▸ **TASK DESCRIPTION**: Only the lines of the data below from the one with "[eV] | expt. |" through the one with "Computed values" are wanted. Repeat them exactly.

Dataset entries:
#####

compound; space group; system; theory; remark; formation energy [eV]
Ca4GaSb; P4/mmm; neutral Ca vacancy, 24-atom cell, from the pure elements; r2SCAN+SOC; -; 1.81
IrPd3Al4; R3, #146; neutral V_Ir, pure-element reservoirs, 32-atom supercell; PBEsol; -; 2.15
CaAu2; Imma, #74; neutral N_i, 24-atom supercell, Ca-rich conditions; OFR2; doubtful: it includes the strain energy of another functional's geometry; 1.44
Mg4CdZn3O8; P1; neutral Mg vacancy (site 1 of 4), 32-atom cell, from the pure elements; PBEsol; -; 8.18
SnPtS4; P-3m1, #164; neutral V_S (site 1 of 4), pure-element reservoirs, 36-atom supercell; PET-OMat-S+D3(BJ) (machine-learned potential); -; 1.82
Ti3VC2; P6_3/mmc, #194; neutral vanadium-on-Ti antisite (6-fold site), pure-element reservoirs, 48-atom supercell; HSE06; doubtful: it includes the strain energy of another functional's geometry; -0.18
Ni2Si; Pmmn, #59; neutral Si_Ni (13-fold site), 36-atom supercell, Si-rich conditions; HSE06; doubtful: it includes the strain energy of another functional's geometry; 0.72
GaAl7P8; P3m1, #156; neutral Al_P (site 3 of 8), pure-element reservoirs, 48-atom supercell; WC; doubtful: it includes the strain energy of another functional's geometry; 4.27
YSc2Al3N6; P-3m1, #164; neutral V_Sc, pure-element reservoirs, 48-atom supercell; SevenNet-0+D3(BJ) (machine-learned potential); -; 8.19
Ta3WS6Te2; P1, #1; neutral V_S (site 4 of 6), pure-element reservoirs, 24-atom supercell; rev-vdW-DF2; doubtful: it includes the strain energy of another functional's geometry; 3.44
Hf3ZrS5Te3; Pm; neutral S vacancy (site 1 of 5), 24-atom cell, from the pure elements; rVV10; -; 4.28
CrSn4Se8; R-3m, #166; neutral V_Sn (site 1 of 2), pure-element reservoirs, 26-atom supercell; MACE-MPA-0 (machine-learned potential); -; 0.33
MgCd3Hg4Te8; Pm, #6; neutral V_Cd (site 3 of 3), pure-element reservoirs, 32-atom supercell; r2SCAN; -; 2.62
Sc3IrO; Cmcm, #63; neutral Ir_Sc (15-fold site), pure-element reservoirs, 30-atom supercell; PBEsol; -; 1.47
MgPb6S7; P-1; neutral Li interstitial, 28-atom cell, from the pure elements; r2SCAN+SOC; doubtful: it includes the strain energy of another functional's geometry; -0.54
Sc3AlN2; P6_3/mmc, #194; neutral V_Al, pure-element reservoirs, 48-atom supercell; LDA; doubtful: it includes the strain energy of another functional's geometry; 2.17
| Compound | Space group | Case | Functional | WF [eV] | expt. |
|---|---|---|---|---|---|
| tetragonal V8N(210) surface | P42/mnm, tetragonal | terminated by V over 2 V (out of 3 V) and 2 V | DFT (r2SCAN) | 4.0 | - |
| orthorhombic iron disilicide(001) surface | - | terminated by 2 Si over 2 Fe | DFT (r2SCAN) | 4.8 | FeSi2 (Cmce): work function = 4.7 eV (film, ultraviolet photoelectron spectroscopy) |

Computed values

Calculations on dissociative ionization of gas-phase ZrF₂(OH)₂ by electron impact to give ZrF(OH)₂⁺ + F + 2e⁻ with r2SCAN-D4//ωB97X-D3(BJ) (remark: not checked against measurements) yield a reaction threshold energy from thermochemistry at 0 K of 13.47 eV.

Simulation summary

Cu2 S4 Si1 Tl2 (Ibam, no. 72)
functional: r²SCAN+rVV10
ΔH_f: -0.6 eV/atom

Cu1 S5 Sn1 Ta1 (P21/m, no. 11)
functional: DFT-r2SCAN
vertical energy spacing from the valence band edge to the next band below: 0.35 eV
smallest energy separation to the next band among states near the valence band maximum: 0.24 eV
maximum-to-minimum intralayer m_h* ratio: 18.6
m_h* (lightest in-plane direction): 0.45 m_0

TcRuAl2 (P4/mmm)
functional: DFT-PBEsol
net magnetic moment μ: 0.0 μB/atom

SrCuSi (P-6m2)
functional: DFT-r2SCAN
calculated density: 4.39 g cm⁻³
energy relative to competing phases: 26 meV atom⁻¹
cohesive energy E_c: 3.83 eV/atom
DOS(E_F): 0.50 per eV per atom

Al1 Cu1 Lu1 (P-62m, no. 189)
functional: DFT-r2SCAN
computed energy band gap: 0.0 eV

Ca1 Ni2 Pt3 (P6/mmm, no. 191)
functional: DFT-r2SCAN
r.m.s. velocity on the Fermi surface: 3.96 10⁵ m/s
ω_p↑² − ω_p↓² (↑ majority spin, ↓ minority spin): 0.0 eV²

Ac1 Si1 Tc1 (P4/nmm, no. 129)
functional: DFT-r2SCAN
net magnetic moment μ: 0.0 μB/atom

cubic germanium monotelluride (Fm-3m, no. 225)
functional: r²SCAN+rVV10
net magnetic moment μ: 0.0 μB/atom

#####

▸ **ANSWER FOR THIS EXERCISE**:
| Compound | Space group | Case | Functional | WF [eV] | expt. |
|---|---|---|---|---|---|
| tetragonal V8N(210) surface | P42/mnm, tetragonal | terminated by V over 2 V (out of 3 V) and 2 V | DFT (r2SCAN) | 4.0 | - |
| orthorhombic iron disilicide(001) surface | - | terminated by 2 Si over 2 Fe | DFT (r2SCAN) | 4.8 | FeSi2 (Cmce): work function = 4.7 eV (film, ultraviolet photoelectron spectroscopy) |

Computed values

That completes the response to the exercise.